WORK TO COMPLETE: In the records, each line holding "first" must be reported.

Records from a dataset:

## Ga$_2$S$_2$Te [I4$_1$md], +1.2% equibiaxial strain in (001)
DFT (PBEsol) results
remark: without LO-TO splitting
highest-frequency Γ mode without LO–TO splitting: 373 1/cm

## MoAl$_2$O$_6$ [P4$_2$/mnm]
CHGNet 0.3.0 (machine-learned potential) results
lowest q = 0 optical phonon frequency ν$_{opt}$ (minus sign if imaginary): 94.37 1/cm

## rock-salt ZrC [Fm-3m], at 15 GPa
DFT (PBEsol) results
N(E) within ~0.2 eV of E$_F$: 0.148 states/eV per atom
unscreened plasma energy averaged over polarisation directions: 3.329 eV
orientation-averaged ρλ product: 28.96 10⁻¹⁶ Ω m²

## In2SeS [P-6m2]
vdW-DF-C09 results
hole conductivity effective mass (directional harmonic mean): 0.144 mₑ
G$_{Hill}$: 16.96 GPa
VRH-averaged elastic modulus E: 43.83 GPa
Voigt-Reuss-Hill Poisson ratio ν$_{VRH}$: 0.292

## Cd$_6$HfCa [P4/mmm], uniaxial strain ε = -0.8% along [100]
DFT (PBEsol) results
N(E) within ~0.2 eV of E$_F$: 0.578 states/eV per atom
strain energy: 0.561 meV/atom
axial stress under uniaxial loading (tensile positive): -0.821 GPa

## Sn$_2$CGe [P3m1]
MACE-MPA-0 (machine-learned potential) results
lowest q = 0 optical phonon frequency ν$_{opt}$ (minus sign if imaginary): 21.83 1/cm

## digold trioxide [Fdd2], uniaxial strain ε = +0.8% along [001]
DFT (PBEsol) results
longest Au bond length in the first coordination shell: 2.063 angstrom
average Poisson strain: -0.214 %

## TiSnSr$_2$O$_6$ [I4/m], -1.5% equibiaxial strain in (100)
DFT (LDA) results
strain energy: 6.457 meV/atom
average in-plane normal stress (+ tensile, − compressive): -5.775 GPa

## simple cubic elemental antimony, at a pressure of 1.5 GPa
AM05 results
N(E$_F$): 0.450 states/eV per atom
average electron speed at the Fermi level: 16.66 10⁵ m/s

## MgZnO2 [P3m1]
r2SCAN+D4 results
atomic volume: 12 Å³/atom

## Mo$_3$WS$_8$ [Pmm2]
r2SCAN+rVV10 results
lattice constant a: 3.174 angstrom
b-axis lattice constant: 12.43 angstrom
c-axis length: 5.499 angstrom
mass per unit volume: 5.575 g/cm3
average nearest-neighbor distance: 2.404 angstrom
shortest Mo–neighbor distance in the first coordination shell: 2.404 angstrom

## AlGaTa$_2$ [Cmmm]
DFT (LDA) results
enthalpy of formation: -0.2 eV/atom

## PtCo$_2$Fe [Cm]
DFT (PBEsol) results
theoretical energy gap: 0.0 eV

## WHfIr2O8 [Pmmm], on the lattice of WRuIr2O8
TPSS results
N(E) within ~0.4 eV of E$_F$: 0.388 states/eV per atom

## CdSnTeSe [C2]
DFT (PBE) results
bulk elastic modulus: 33 GPa

## high quartz (silicon dioxide), uniaxial strain ε = +1.5% along [1$\bar{1}$00]
PBE0@PBE results
theoretical E$_g$^dir: 8.503 eV
observed: unstrained SiO2 (P42/mnm): optical gap = 8.75 eV (single crystal, 290 K, optical absorption threshold)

RESPONSE BOX:
longest Au bond length in the first coordination shell: 2.063 angstrom
shortest Mo–neighbor distance in the first coordination shell: 2.404 angstrom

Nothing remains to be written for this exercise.